> **Exercise**: In the forum thread about a sample fortified with tropane alkaloids, which kind of tea is the only one said to show the problem?

> **Reading passage**:
=-=-=-=-=

Tropane alkaloids fortified sample

[klamtza]

Hi everyone,

I'm hoping to get help on following topic:

I'm analysing pyrrolzidine alkaloids via LC-MS/MS.

I have prepared following samples:
- Solvent standard
- matrix matched standard
- sample blank
- sample fortified at 0.05 mg/kg

For some analytes (e.g. Atropine), the fortified sample has a peak area that is half is big as for the unfortified blank sample:


This doesn't make sense. I know that everything was injected properly and no mistake was made during sample preparation, because for 10 of 15 analytes, the sample is behaving as expected (showing sufficient recoveries etc.)

This is only occuring for peppermint tea.

Do you have any ideas for me?

[ThoSt]

Now you hit my field of research since i am mainly dealing with phytochemistry and am focused on pyrrolizidine alkaloids. So first mistake Atropin is of course not a pyrrolizidine alkaloid its a tropane alkaloid.....you be forgiven. Since i noticed from your picture that you are german i guess you used the published method of the Federal Risk Assessment Institute(BfR) for plant material. The method is not validated for tropane alkaloids so don't use them, sometimes the coeuleted substances can drastically effect the ionization effiency. See if you can get a matrix matched standard calibration that makes sense, but most likely you need to improve sample preparation, treat it like they treat black tea in the method.

Otherwise is it a possibility for you to use a better separation system? GC could do the trick(there is an excellent method published by Kempf) or a better lc program should deliver reproducable results.

Also check with an internal standard in your sample and replicates if your lc system might be the problem and doesn't inject it as good as you might think...

[Rndirk]

I don't have experience with these compounds in particular but I do have experience with situations like these in LC-MS/MS in complex matrices: multi-component methods where the signal for just a couple of analytes goes down when the concentration is obviously higher.

Assuming there is not a problem with your sample prep or putting a vial in the wrong position or something... It is likely due to matrix effects.

There's no easy solution. But I think it would make sense to work in a lower concentration range (dilute everything). Judging by the peak areas you can probably afford to dilute 10-100 times. Matrix effects are less severe in lower concentrations. Another thing you could try is to lower the Q1 and/or Q3 peak width. This makes the detection more selective (narrowing the m/z around the peak), but it also lowers the overall signal.

=-=-=-=-=

> **Dataset section**:
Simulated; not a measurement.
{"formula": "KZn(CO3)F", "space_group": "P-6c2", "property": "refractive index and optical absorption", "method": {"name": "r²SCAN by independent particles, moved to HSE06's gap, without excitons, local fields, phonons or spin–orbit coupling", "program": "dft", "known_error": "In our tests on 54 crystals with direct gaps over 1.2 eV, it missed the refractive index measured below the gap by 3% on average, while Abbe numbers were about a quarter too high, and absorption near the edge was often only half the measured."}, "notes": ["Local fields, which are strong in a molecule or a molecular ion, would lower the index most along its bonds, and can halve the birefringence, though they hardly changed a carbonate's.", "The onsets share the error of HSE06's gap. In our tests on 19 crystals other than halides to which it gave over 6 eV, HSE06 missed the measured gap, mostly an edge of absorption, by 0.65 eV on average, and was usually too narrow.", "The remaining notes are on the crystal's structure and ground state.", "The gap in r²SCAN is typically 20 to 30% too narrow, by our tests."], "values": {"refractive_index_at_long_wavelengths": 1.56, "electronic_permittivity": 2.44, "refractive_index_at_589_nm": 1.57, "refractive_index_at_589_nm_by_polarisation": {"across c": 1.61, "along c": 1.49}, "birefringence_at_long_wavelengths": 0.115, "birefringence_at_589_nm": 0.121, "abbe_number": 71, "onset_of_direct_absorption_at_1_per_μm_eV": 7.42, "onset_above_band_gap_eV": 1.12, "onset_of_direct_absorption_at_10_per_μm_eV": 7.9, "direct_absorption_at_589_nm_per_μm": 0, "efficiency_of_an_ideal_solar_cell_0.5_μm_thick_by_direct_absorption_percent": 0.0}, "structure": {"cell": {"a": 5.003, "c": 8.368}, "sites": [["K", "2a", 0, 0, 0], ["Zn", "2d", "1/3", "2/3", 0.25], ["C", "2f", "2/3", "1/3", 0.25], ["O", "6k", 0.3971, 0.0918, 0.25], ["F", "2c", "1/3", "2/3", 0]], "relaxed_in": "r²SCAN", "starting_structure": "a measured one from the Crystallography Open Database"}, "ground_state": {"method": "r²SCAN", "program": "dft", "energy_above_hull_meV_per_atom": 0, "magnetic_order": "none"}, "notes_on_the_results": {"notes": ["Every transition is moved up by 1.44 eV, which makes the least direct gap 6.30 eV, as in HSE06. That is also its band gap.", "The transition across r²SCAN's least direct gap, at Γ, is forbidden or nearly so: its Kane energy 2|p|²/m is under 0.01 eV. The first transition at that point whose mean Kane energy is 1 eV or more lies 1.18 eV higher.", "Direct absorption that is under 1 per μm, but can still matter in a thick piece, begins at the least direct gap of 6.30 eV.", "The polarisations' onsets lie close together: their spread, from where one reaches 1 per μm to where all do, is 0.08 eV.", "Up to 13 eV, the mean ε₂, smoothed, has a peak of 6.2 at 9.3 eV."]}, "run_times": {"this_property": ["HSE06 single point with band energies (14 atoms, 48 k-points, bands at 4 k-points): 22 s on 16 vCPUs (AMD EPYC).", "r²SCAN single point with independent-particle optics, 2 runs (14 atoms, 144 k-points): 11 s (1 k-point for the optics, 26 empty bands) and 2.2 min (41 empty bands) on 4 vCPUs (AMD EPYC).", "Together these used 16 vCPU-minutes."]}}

=-=-=-=-=

> **Written response**: Peppermint tea.